Eventually, you will come to a kind of grace about the whole process. You will receive many, wonderful emails from readers, and you will realize that, yes, you HAVE built an audience, and you will feel proud. You’ll figure out that success isn’t an overnight endeavor, and that getting to write stories and have them published is a blessing and a dream come true. Everything else is icing.

So, Debut Self, I hope you remember all of this as you get ready to start the whole, crazy carnival ride over again with your second novel. Good luck, work hard, and, remember, it’s not whether you win or lose, but how you play the game!
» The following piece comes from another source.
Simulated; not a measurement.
{"material": "amorphous Si₀.₇Mg₀.₃O₁.₇ on GaN", "family": "amorphous insulators on GaN and silicon carbide", "design": {"channel": "GaN", "host": "Si", "guest": "Mg", "share": 0.3, "nitrogen": 0}, "what": "one cell of amorphous Si₀.₇Mg₀.₃O₁.₇", "formula": "Mg13O75Si31", "method": "Quenched from the melt with the learned potential PET-MAD, which also gave the vibrations, and relaxed with its cell in r²SCAN (our DFT code). The gap with vibrations is from one snapshot, so its difference from the gap at rest is noisy. A gap is at Γ. It passes over one filled level for every 20 anions, and up to as many empty ones that are spread over fewer than ten atoms. The optical permittivity is from r²SCAN in VASP.", "check_against_measurements": {"summary": "Barriers for holes were compared with 18 photoemission values from three groups, mostly of simple oxides on GaN. A change of insulator within one group's values was 0.63 eV off, against 1.03 eV for predicting no change, but among the metal oxides alone it was hardly better than predicting no change. Barriers for electrons failed the same check (1.6 eV off, no better than no change), and oxynitrides, the interface's own dipole and the other properties are unchecked.", "properties": {"barrier for holes": {"bar": "missed, with an error in a change of 0.63 eV, where 0.5 was allowed and predicting no change gives 1.03", "least_change_taken_as_resolved": "0.65 eV"}}, "failed": {"barrier for electrons": "an error in a change of 1.63 eV, against a bar of 0.50 and 1.60 for predicting no change"}}, "known_limit": "Against 12 measured cases on GaN and SiC, ten of this method's conduction edges were within about 0.8 eV, as often high as low. MgO's was about 3 eV too low, and that of an oxide of Al and Ti 1.5 eV too high. So a change in the barrier for electrons between insulators was no better than predicting none.", "caveats": ["By our own rule, a cell is partly crystallised if its cations' strongest Bragg peak is over half a perfect crystal's. Glassy ones have 0.15 to 0.4 of it, and some lie between.", "The hybrid's gaps of these glasses can miss those of real films by about 2 eV either way. Silica's is 9.9 eV against a measured 8.9 (Afanas'ev and Stesmans, 2000), and MgO's barriers on GaN are 2.3 eV for holes and 0.1 for electrons, against a measured 1.2 and 2.8 (Supardan and colleagues, 2019)."], "quench_ps": 13.8, "partly_crystallised": false, "density_g_cm3": 2.338, "optical_permittivity_zz": 2.221, "gap_ev": {"r2scan": 4.66, "hse06": 5.754, "dielectric_dependent_pbe0": 8.531, "dielectric_dependent_pbe0_with_vibrations": 8.259}, "cations": {"Mg": {"anions_around": 4.231, "median_bond_angstrom": 2.013}, "Si": {"anions_around": 4.032, "median_bond_angstrom": 1.622}}, "largest_force_left_ev_angstrom": 0.037, "structure_from_learned_potential": {"lattice_angstrom": [[11.934, 0.0, 0.0], [0.0, 11.934, 0.0], [0.0, 0.0, 11.934]], "sites_fractional": [["O", 0.6758, 0.1596, 0.4643], ["Si", 0.8042, 0.1756, 0.4132], ["Si", 0.9782, 0.0002, 0.4889], ["Mg", 0.583, 0.1385, 0.3107], ["Si", 0.4081, 0.132, 0.1216], ["O", 0.9495, 0.4612, 0.9333], ["O", 0.7935, 0.2496, 0.2866], ["O", 0.7346, 0.3369, 0.1044], ["O", 0.7377, 0.2561, 0.9043], ["Si", 0.7801, 0.8042, 0.1519], ["O", 0.5817, 0.2963, 0.2721], ["Si", 0.6993, 0.3425, 0.2385], ["O", 0.7958, 0.0551, 0.9729], ["O", 0.7179, 0.2106, 0.6798], ["Si", 0.4744, 0.6016, 0.0926], ["Si", 0.571, 0.7191, 0.4376], ["O", 0.3405, 0.3581, 0.9165], ["Mg", 0.1697, 0.6726, 0.6179], ["O", 0.8918, 0.5126, 0.4782], ["Si", 0.2944, 0.4902, 0.5663], ["O", 0.2646, 0.9848, 0.4026], ["O", 0.9612, 0.3771, 0.3], ["O", 0.66, 0.469, 0.6037], ["O", 0.5289, 0.0813, 0.1547], ["O", 0.5106, 0.1432, 0.612], ["O", 0.6222, 0.8392, 0.4699], ["Si", 0.6483, 0.1313, 0.6033], ["O", 0.2644, 0.7964, 0.6773], ["Si", 0.0746, 0.437, 0.2401], ["O", 0.4305, 0.4867, 0.5839], ["O", 0.1778, 0.3731, 0.3037], ["O", 0.5693, 0.656, 0.5581], ["Si", 0.5475, 0.539, 0.6251], ["O", 0.7347, 0.4703, 0.2708], ["O", 0.8119, 0.8191, 0.0069], ["O", 0.3279, 0.0981, 0.2279], ["O", 0.9893, 0.9572, 0.3606], ["O", 0.4776, 0.0402, 0.3907], ["Mg", 0.2679, 0.1992, 0.9107], ["Si", 0.8557, 0.9387, 0.937], ["O", 0.9286, 0.2518, 0.0094], ["O", 0.9302, 0.1419, 0.8285], ["Si", 0.2101, 0.0782, 0.4845], ["Si", 0.1717, 0.3231, 0.431], ["Si", 0.8475, 0.5078, 0.8562], ["O", 0.4614, 0.775, 0.7806], ["Mg", 0.7689, 0.3499, 0.6351], ["Mg", 0.1404, 0.8691, 0.7608], ["Si", 0.6864, 0.3592, 0.9791], ["O", 0.6014, 0.5841, 0.139], ["O", 0.4129, 0.6902, 0.1714], ["O", 0.0547, 0.3598, 0.4908], ["O", 0.0555, 0.3751, 0.115], ["Mg", 0.7973, 0.5682, 0.5917], ["O", 0.5369, 0.5714, 0.7589], ["O", 0.1242, 0.122, 0.956], ["Si", 0.6947, 0.5951, 0.2375], ["Mg", 0.5251, 0.9155, 0.1337], ["O", 0.213, 0.915, 0.0562], ["O", 0.8322, 0.724, 0.6095], ["O", 0.0376, 0.7581, 0.7069], ["O", 0.6521, 0.729, 0.8669], ["Mg", 0.9273, 0.2505, 0.1821], ["Mg", 0.7499, 0.8667, 0.5743], ["O", 0.4461, 0.7272, 0.3875], ["Si", 0.3235, 0.9382, 0.9864], ["Si", 0.3931, 0.1037, 0.6713], ["O", 0.6593, 0.8473, 0.17], ["O", 0.2705, 0.3662, 0.5121], ["O", 0.297, 0.1161, 0.5776], ["O", 0.44, 0.8799, 0.0074], ["O", 0.2381, 0.751, 0.3041], ["O", 0.9886, 0.9605, 0.9446], ["Si", 0.9621, 0.7674, 0.5944], ["O", 0.8184, 0.873, 0.8215], ["Si", 0.3684, 0.0046, 0.3192], ["Mg", 0.2333, 0.4259, 0.8202], ["O", 0.1227, 0.3367, 0.8978], ["O", 0.4774, 0.6392, 0.9617], ["O", 0.9741, 0.0866, 0.1817], ["O", 0.7331, 0.4736, 0.9234], ["O", 0.2933, 0.9125, 0.8502], ["Si", 0.5278, 0.6764, 0.8433], ["O", 0.3553, 0.1566, 0.7837], ["Mg", 0.0959, 0.0168, 0.0837], ["Mg", 0.5262, 0.9591, 0.5276], ["O", 0.0764, 0.5663, 0.2504], ["Si", 0.8436, 0.178, 0.9258], ["O", 0.0969, 0.0184, 0.7551], ["Si", 0.9334, 0.3952, 0.4381], ["O", 0.5536, 0.3598, 0.9763], ["O", 0.419, 0.9611, 0.6693], ["O", 0.8795, 0.887, 0.1908], ["O", 0.9191, 0.901, 0.5629], ["Si", 0.365, 0.7573, 0.2804], ["O", 0.2344, 0.5138, 0.6887], ["O", 0.4031, 0.89, 0.2514], ["Si", 0.0444, 0.0699, 0.8613], ["O", 0.6514, 0.6521, 0.3514], ["O", 0.1009, 0.0202, 0.5374], ["O", 0.3505, 0.0793, 0.0071], ["O", 0.6662, 0.998, 0.6135], ["Si", 0.7805, 0.7528, 0.8788], ["O", 0.4096, 0.4826, 0.0918], ["O", 0.2401, 0.5879, 0.4916], ["Mg", 0.1344, 0.6553, 0.3739], ["O", 0.8568, 0.6456, 0.8653], ["O", 0.8379, 0.3031, 0.4788], ["Si", 0.4249, 0.3687, 0.0197], ["O", 0.7959, 0.6736, 0.1846], ["O", 0.1745, 0.1886, 0.4153], ["O", 0.8473, 0.4698, 0.7281], ["Si", 0.9052, 0.0001, 0.2629], ["O", 0.7955, 0.0558, 0.321], ["Si", 0.3632, 0.858, 0.7436], ["Si", 0.0223, 0.3577, 0.9816], ["O", 0.3976, 0.2643, 0.102], ["O", 0.9017, 0.1115, 0.4904], ["O", 0.0454, 0.7169, 0.5019]]}, "structure_after_r2scan": {"lattice_angstrom": [[12.016, 0.065, 0.062], [0.065, 11.972, -0.061], [0.062, -0.061, 11.786]], "sites_fractional": [["O", 0.6754, 0.1588, 0.4624], ["Si", 0.8042, 0.1731, 0.4114], ["Si", 0.9781, 0.9995, 0.4928], ["Mg", 0.574, 0.1472, 0.3161], ["Si", 0.4081, 0.1354, 0.1223], ["O", 0.9438, 0.4587, 0.936], ["O", 0.7929, 0.2482, 0.2831], ["O", 0.7205, 0.3331, 0.1015], ["O", 0.7399, 0.2569, 0.8998], ["Si", 0.7802, 0.8047, 0.1531], ["O", 0.5822, 0.303, 0.2825], ["Si", 0.6983, 0.3425, 0.2389], ["O", 0.7967, 0.0559, 0.9743], ["O", 0.7116, 0.2142, 0.6794], ["Si", 0.4768, 0.6022, 0.0906], ["Si", 0.5712, 0.7206, 0.4369], ["O", 0.3329, 0.3575, 0.918], ["Mg", 0.1717, 0.6724, 0.6184], ["O", 0.889, 0.5101, 0.4775], ["Si", 0.2957, 0.4896, 0.5659], ["O", 0.2634, 0.986, 0.4032], ["O", 0.9629, 0.373, 0.2995], ["O", 0.66, 0.4715, 0.5986], ["O", 0.5281, 0.0855, 0.1566], ["O", 0.5091, 0.1412, 0.6082], ["O", 0.6282, 0.8366, 0.4717], ["Si", 0.6466, 0.1321, 0.6026], ["O", 0.266, 0.7956, 0.6768], ["Si", 0.0747, 0.4344, 0.2397], ["O", 0.4307, 0.4845, 0.5824], ["O", 0.1774, 0.3713, 0.3039], ["O", 0.5628, 0.6567, 0.557], ["Si", 0.5462, 0.5389, 0.622], ["O", 0.7385, 0.4698, 0.2661], ["O", 0.8094, 0.8213, 0.0066], ["O", 0.3284, 0.1035, 0.231], ["O", 0.9908, 0.9531, 0.3635], ["O", 0.4762, 0.039, 0.3908], ["Mg", 0.2643, 0.1982, 0.911], ["Si", 0.8561, 0.939, 0.9364], ["O", 0.9258, 0.2514, 0.0125], ["O", 0.9316, 0.1405, 0.8289], ["Si", 0.2078, 0.0794, 0.4869], ["Si", 0.1704, 0.3229, 0.4325], ["Si", 0.8434, 0.5069, 0.8586], ["O", 0.4642, 0.7766, 0.7757], ["Mg", 0.7654, 0.3512, 0.6337], ["Mg", 0.1438, 0.8676, 0.7673], ["Si", 0.6806, 0.3579, 0.9741], ["O", 0.6028, 0.5822, 0.1352], ["O", 0.4149, 0.6901, 0.1723], ["O", 0.0532, 0.3602, 0.4929], ["O", 0.0584, 0.373, 0.1127], ["Mg", 0.7977, 0.5694, 0.5939], ["O", 0.5374, 0.5716, 0.7576], ["O", 0.1221, 0.1216, 0.9601], ["Si", 0.6953, 0.5934, 0.2338], ["Mg", 0.5289, 0.9197, 0.1346], ["O", 0.2183, 0.9129, 0.0555], ["O", 0.8355, 0.7242, 0.6149], ["O", 0.04, 0.7589, 0.7122], ["O", 0.6537, 0.732, 0.8606], ["Mg", 0.9325, 0.244, 0.1854], ["Mg", 0.7527, 0.8672, 0.5781], ["O", 0.4478, 0.7386, 0.3884], ["Si", 0.3285, 0.9398, 0.9864], ["Si", 0.3931, 0.1026, 0.6699], ["O", 0.6609, 0.8504, 0.1752], ["O", 0.2687, 0.3656, 0.5135], ["O", 0.2947, 0.1179, 0.5794], ["O", 0.446, 0.8846, 0.0059], ["O", 0.2397, 0.7516, 0.3054], ["O", 0.9883, 0.9591, 0.9445], ["Si", 0.9645, 0.7673, 0.5993], ["O", 0.8204, 0.8727, 0.8193], ["Si", 0.3671, 0.0067, 0.3194], ["Mg", 0.227, 0.4247, 0.8199], ["O", 0.1158, 0.3327, 0.8917], ["O", 0.4799, 0.6445, 0.9604], ["O", 0.9796, 0.0816, 0.1839], ["O", 0.7282, 0.474, 0.9244], ["O", 0.2977, 0.914, 0.8494], ["Si", 0.5303, 0.6793, 0.8402], ["O", 0.3581, 0.1546, 0.786], ["Mg", 0.1008, 0.0138, 0.0853], ["Mg", 0.5304, 0.9586, 0.5253], ["O", 0.0754, 0.5632, 0.2524], ["Si", 0.8432, 0.178, 0.9265], ["O", 0.1021, 0.0169, 0.7576], ["Si", 0.9325, 0.3927, 0.4385], ["O", 0.5486, 0.3569, 0.9625], ["O", 0.4189, 0.9604, 0.6643], ["O", 0.8811, 0.8839, 0.1915], ["O", 0.9216, 0.9006, 0.5685], ["Si", 0.3655, 0.7612, 0.2803], ["O", 0.2352, 0.5157, 0.6899], ["O", 0.3999, 0.893, 0.2474], ["Si", 0.0447, 0.0689, 0.8635], ["O", 0.6486, 0.6496, 0.3491], ["O", 0.0993, 0.0227, 0.5403], ["O", 0.3494, 0.081, 0.0088], ["O", 0.6675, 0.9997, 0.6138], ["Si", 0.7809, 0.7539, 0.8771], ["O", 0.4124, 0.4844, 0.0874], ["O", 0.2426, 0.5862, 0.4897], ["Mg", 0.1374, 0.6542, 0.373], ["O", 0.855, 0.6442, 0.8688], ["O", 0.8387, 0.3003, 0.4774], ["Si", 0.4235, 0.369, 0.0154], ["O", 0.7943, 0.6733, 0.1813], ["O", 0.1721, 0.1886, 0.4167], ["O", 0.8443, 0.4693, 0.7284], ["Si", 0.9096, 0.9961, 0.2641], ["O", 0.8005, 0.0552, 0.3202], ["Si", 0.3649, 0.8582, 0.7401], ["Si", 0.0183, 0.3554, 0.9807], ["O", 0.4006, 0.2673, 0.1023], ["O", 0.8989, 0.109, 0.4934], ["O", 0.0463, 0.715, 0.5042]]}, "run_times": ["r²SCAN and HSE06 on the channel's crystal in our DFT code (4 atoms): 11 s on 16 vCPUs (Intel Xeon).", "melt, quench and vibrations of the glass with PET-MAD, 6 runs (119 atoms): 2,478 to 2,575 s each on 4 vCPUs (AMD EPYC).", "r²SCAN relaxation of the glass in our DFT code, 6 runs (119 atoms): 84 to 289 s each on 16 vCPUs (AMD EPYC).", "levels of the glass in our DFT code, once with HSE06 and twice with dielectric-dependent PBE0, 6 runs (119 atoms): 257 to 471 s each on 16 vCPUs (AMD EPYC, Intel Xeon).", "melt and quench of the insulator on the channel with PET-MAD, 10 runs (304 atoms): 686 to 1,648 s each on 16 vCPUs (AMD EPYC, Intel Xeon).", "r²SCAN relaxation of the stack in our DFT code, 10 runs (394 atoms): 387 to 840 s each on 16 vCPUs (Intel Xeon)."]}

8 Replies to “The Awful Truth by Deb Tiffany”

  1. My favorite line: “You are hosed.” So I can give up trying to clean my house now? What a relief! Because I’m a terrible cleaner. Too easy to get distracted by the “ping” of a new email.

    Seriously, great post and good advice. It’s easy to get sucked into the “list” mentality (my book isn’t even out yet and I’m thinking about it!) but that takes away from the triumph of having written a freaking book!

  2. Sarah,
    Well congratulations on writing a book! You really do have to learn to separate the circus of publication from the act of writing. I think everyone has her own way of doing it, and it can take a little while to figure it out. But good luck!

  3. Great letter, Tiffany, and one I’m sure the 2010 debut authors out there (or, experienced authors for that matter!) would find terribly useful.

    I’m just starting to get nice e-mails from readers, and wow. THAT is worth it. For sure.

  4. Oh, now THERE’S a choice letter–my letter to pre-pub me! For that I would probably have also included some lottery numbers.

    Funny post–and so true! Also strange is how some of the people you most expect to have read your book haven’t actually done so.

  5. Katie, I know! Some of my friends haven’t read it, for whatever reasons, but that’s okay. I’m not friends with them for that! What’s weird, though, is when people you don’t expect, like your hairdresser, or your priest, have read your book….That always throws me.

    And Kris, isn’t it great to receive those messages?

  6. Tiffany, I was in a LOT of bookshops in England, and in every one of them I saw your book. At one point, I pointed, and said, loudly, “Hey, I know this author.”

    I do hope people were listening to me!

    Anyway, thought you’d like to know you’re on display across the pond.